Publication Date: April 29, 2003
In the early summer of the year 1348, as a terrible plague ravages the city, ten charming young Florentines take refuge in country villas to tell each other stories—a hundred stories of love, adventure and surprising twists of fortune which later inspired Chaucer, Keats and Shakespeare. While Dante is a stern moralist, Boccaccio has little time for chastity, pokes fun at crafty, hypocritical clerics and celebrates the power of passion to overcome obstacles and social divisions. Like the Divine Comedy, the Decameron is a towering monument of medieval pre-Renaissance literature, and incorporates certain important elements that are not at once apparent to today's readers. In a new introduction to this revised edition, which also includes additional explanatory notes, maps, bibliography and indexes, Professor McWilliam shows us Boccaccio for what he is—one of the world's greatest masters of vivid and exciting prose fiction.

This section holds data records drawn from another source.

Calculated properties

With DFT-r2SCAN, we obtain for monoclinic MgPtAu2O4 [P2/m] an EFG tensor eigenvalue Vzz for Mg of 1.63 ×10²¹ V/m², a η of the EFG at Mg of 0.23, an absolute value of the nuclear quadrupole coupling constant of magnesium of 7.84 MHz and a highest nuclear quadrupole resonance frequency of magnesium of 2.33 MHz.
With r2SCAN+rVV10, we obtain for monoclinic CsTeSe3 [P21/c] an EFG tensor eigenvalue Vzz for Cs of 2.59 ×10²¹ V/m², a η of the EFG at Cs of 0.11, an absolute value of the nuclear quadrupole coupling constant of cesium of 0.215 MHz, a highest nuclear quadrupole resonance frequency of cesium of 0.046 MHz, an EFG tensor eigenvalue Vzz for Te of -99.9 ×10²¹ V/m² and a η of the EFG at Te of 0.09.
With r2SCAN+rVV10, we obtain for Ni2MnSe6 [C2/m] an EFG tensor eigenvalue Vzz for Ni of 0.75 ×10²¹ V/m², a η of the EFG at Ni of 0.10, an absolute value of the nuclear quadrupole coupling constant of nickel of 2.94 MHz, a highest nuclear quadrupole resonance frequency of nickel of 1.47 MHz, an EFG tensor eigenvalue Vzz for Mn of 0.96 ×10²¹ V/m² and a η of the EFG at Mn of 0.47.
With DFT-r2SCAN, we obtain for tetragonal Pd3Se2S [P42/mbc] an EFG tensor eigenvalue Vzz for Se of 6.05 ×10²¹ V/m², a η of the EFG at Se of 0.57, an EFG tensor eigenvalue Vzz for S of -2.91 ×10²¹ V/m², a η of the EFG at S of 0.24, an absolute value of the nuclear quadrupole coupling constant of sulfur of 4.88 MHz and a highest nuclear quadrupole resonance frequency of sulfur of 2.47 MHz.
Calculations on tetragonal CrFe2Co [P4/mmm] with DFT-r2SCAN yield an EFG tensor eigenvalue Vzz for Cr of 0.83 ×10²¹ V/m², a η of the EFG at Cr of 0.00, an absolute value of the nuclear quadrupole coupling constant of chromium of 3.03 MHz, a highest nuclear quadrupole resonance frequency of chromium of 1.51 MHz, an EFG tensor eigenvalue Vzz for Fe of -2.91 ×10²¹ V/m² and a η of the EFG at Fe of 0.87.
Calculations on monoclinic Ti8VGe2 [C2/m] with DFT-r2SCAN yield an EFG tensor eigenvalue Vzz for V of 3.93 ×10²¹ V/m², a η of the EFG at V of 0.18, an absolute value of the nuclear quadrupole coupling constant of vanadium of 4.94 MHz, a highest nuclear quadrupole resonance frequency of vanadium of 1.05 MHz, an EFG tensor eigenvalue Vzz for Ge of 4.47 ×10²¹ V/m² and a η of the EFG at Ge of 0.31.
With DFT-r2SCAN, we obtain for orthorhombic ScPTe [Pnma] an EFG tensor eigenvalue Vzz for Te of 5.87 ×10²¹ V/m² and a η of the EFG at Te of 0.28.
Calculations on rhombohedral SrZn3Sn3 [R-3m] with DFT-r2SCAN yield an EFG tensor eigenvalue Vzz for Sr of -2.57 ×10²¹ V/m², a η of the EFG at Sr of 0.00, an absolute value of the nuclear quadrupole coupling constant of strontium of 19.0 MHz, a highest nuclear quadrupole resonance frequency of strontium of 3.16 MHz, an EFG tensor eigenvalue Vzz for Zn of -2.48 ×10²¹ V/m² and a η of the EFG at Zn of 0.34.
With DFT-r2SCAN, we obtain for hexagonal La7Rh3 [P63mc] an EFG tensor eigenvalue Vzz for Rh of -10.8 ×10²¹ V/m² and a η of the EFG at Rh of 0.77.
With DFT-r2SCAN, we obtain for orthorhombic ordered V3Ga0.75Al0.25 [Pmmm] an EFG tensor eigenvalue Vzz for Al of 0.61 ×10²¹ V/m², a η of the EFG at Al of 0.44, an absolute value of the nuclear quadrupole coupling constant of aluminum of 2.17 MHz and a highest nuclear quadrupole resonance frequency of aluminum of 0.629 MHz.
Calculations on TiAgAl [Cmcm] with DFT-r2SCAN yield an EFG tensor eigenvalue Vzz for Al of -2.24 ×10²¹ V/m², a η of the EFG at Al of 0.89, an absolute value of the nuclear quadrupole coupling constant of aluminum of 7.95 MHz and a highest nuclear quadrupole resonance frequency of aluminum of 2.14 MHz.
Calculations on cubic Cs2CaHgCl6 [Fm-3m] with r2SCAN+rVV10 yield an EFG tensor eigenvalue Vzz for Cs of 0.00 ×10²¹ V/m², an EFG tensor eigenvalue Vzz for Ca of 0.00 ×10²¹ V/m², an EFG tensor eigenvalue Vzz for Hg of 0.00 ×10²¹ V/m², an EFG tensor eigenvalue Vzz for Cl of 9.46 ×10²¹ V/m², a η of the EFG at Cl of 0.00 and an absolute value of the nuclear quadrupole coupling constant of chlorine of 18.7 MHz.
With DFT-r2SCAN, we obtain for monoclinic AgPdF4 [C2/c] an EFG tensor eigenvalue Vzz for Ag of 5.76 ×10²¹ V/m² and a η of the EFG at Ag of 0.65.
Calculations on hexagonal La10Ga3Te3 [P-62m] with DFT-r2SCAN yield an EFG tensor eigenvalue Vzz for Ga of -2.84 ×10²¹ V/m², a η of the EFG at Ga of 0.75, an absolute value of the nuclear quadrupole coupling constant of gallium of 11.7 MHz, a highest nuclear quadrupole resonance frequency of gallium of 6.39 MHz, an EFG tensor eigenvalue Vzz for Te of 3.74 ×10²¹ V/m² and a η of the EFG at Te of 0.24.
With DFT-r2SCAN, we obtain for tetragonal Ba4CaTi5O15 [P4/mmm] an EFG tensor eigenvalue Vzz for Ca of -0.29 ×10²¹ V/m², a η of the EFG at Ca of 0.00, an absolute value of the nuclear quadrupole coupling constant of calcium of 0.286 MHz and a highest nuclear quadrupole resonance frequency of calcium of 0.061 MHz.
With r2SCAN+rVV10, we obtain for rhombohedral FrPt2Te3 [R-3m] an EFG tensor eigenvalue Vzz for Fr of -11.4 ×10²¹ V/m², a η of the EFG at Fr of 0.00, an EFG tensor eigenvalue Vzz for Te of -15.7 ×10²¹ V/m² and a η of the EFG at Te of 0.36.
With DFT-r2SCAN, we obtain for ScZr4Ru5 [P4/mmm] an EFG tensor eigenvalue Vzz for Sc of -0.09 ×10²¹ V/m², a η of the EFG at Sc of 0.00, an absolute value of the nuclear quadrupole coupling constant of scandium of 0.468 MHz and a highest nuclear quadrupole resonance frequency of scandium of 0.100 MHz.
With r2SCAN+rVV10, we obtain for trigonal Ta2CTeS [P3m1] an EFG tensor eigenvalue Vzz for C of 0.04 ×10²¹ V/m², a η of the EFG at C of 0.00, an EFG tensor eigenvalue Vzz for Te of -15.9 ×10²¹ V/m², a η of the EFG at Te of 0.00, an EFG tensor eigenvalue Vzz for S of -1.81 ×10²¹ V/m² and a η of the EFG at S of 0.00.
With r2SCAN+U, we obtain for Ni2Ge3O8 [C2/m] an EFG tensor eigenvalue Vzz for Ni of 4.02 ×10²¹ V/m², a η of the EFG at Ni of 0.12, an absolute value of the nuclear quadrupole coupling constant of nickel of 15.8 MHz and a highest nuclear quadrupole resonance frequency of nickel of 7.90 MHz.
Calculations on orthorhombic CaLa3GaSi3 [Pmm2] with DFT-r2SCAN yield an EFG tensor eigenvalue Vzz for Ca of -1.76 ×10²¹ V/m², a η of the EFG at Ca of 0.50, an absolute value of the nuclear quadrupole coupling constant of calcium of 1.74 MHz, a highest nuclear quadrupole resonance frequency of calcium of 0.363 MHz, an EFG tensor eigenvalue Vzz for Ga of 4.20 ×10²¹ V/m² and a η of the EFG at Ga of 0.08.
With DFT-r2SCAN, we obtain for Chevrel-phase Mo3S4 an EFG tensor eigenvalue Vzz for Mo of -2.61 ×10²¹ V/m², a η of the EFG at Mo of 0.71, an absolute value of the nuclear quadrupole coupling constant of molybdenum of 1.39 MHz and a highest nuclear quadrupole resonance frequency of molybdenum of 0.386 MHz.
Calculations on C9H24CoNP2S [P-1] with r2SCAN+rVV10 yield an EFG tensor eigenvalue Vzz for N of -3.24 ×10²¹ V/m², a η of the EFG at N of 0.55, an absolute value of the nuclear quadrupole coupling constant of nitrogen of 1.60 MHz, a highest nuclear quadrupole resonance frequency of nitrogen of 1.42 MHz, an EFG tensor eigenvalue Vzz for Co of 4.74 ×10²¹ V/m² and a η of the EFG at Co of 0.58.
With DFT-r2SCAN, we obtain for rhombohedral La2NSe [R-3m] an EFG tensor eigenvalue Vzz for La of 0.63 ×10²¹ V/m², a η of the EFG at La of 0.00, an absolute value of the nuclear quadrupole coupling constant of lanthanum of 3.14 MHz, a highest nuclear quadrupole resonance frequency of lanthanum of 0.673 MHz, an EFG tensor eigenvalue Vzz for N of 0.29 ×10²¹ V/m² and a η of the EFG at N of 0.00.
Calculations on orthorhombic SrIrIn4 [Cmcm] with DFT-r2SCAN yield an EFG tensor eigenvalue Vzz for Sr of 4.89 ×10²¹ V/m², a η of the EFG at Sr of 0.08, an absolute value of the nuclear quadrupole coupling constant of strontium of 36.0 MHz and a highest nuclear quadrupole resonance frequency of strontium of 6.00 MHz.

Giovanni Boccaccio was born in Florence, Italy, in 1313, and he died there in 1375. His life thus coincided with the flowering of the early Renaissance and indeed his closest friend was Petrarch, the other towering literary figure of the period. During his lifetime, Boccaccio was a diplomat, businessman, and international traveler, as well as the creator of numerous works of prose and poetry. Of his achievements, The Decameron, completed sometime between 1350 and 1352, remains his lasting contribution—immensely popular from its original appearance to the present day—to world literature.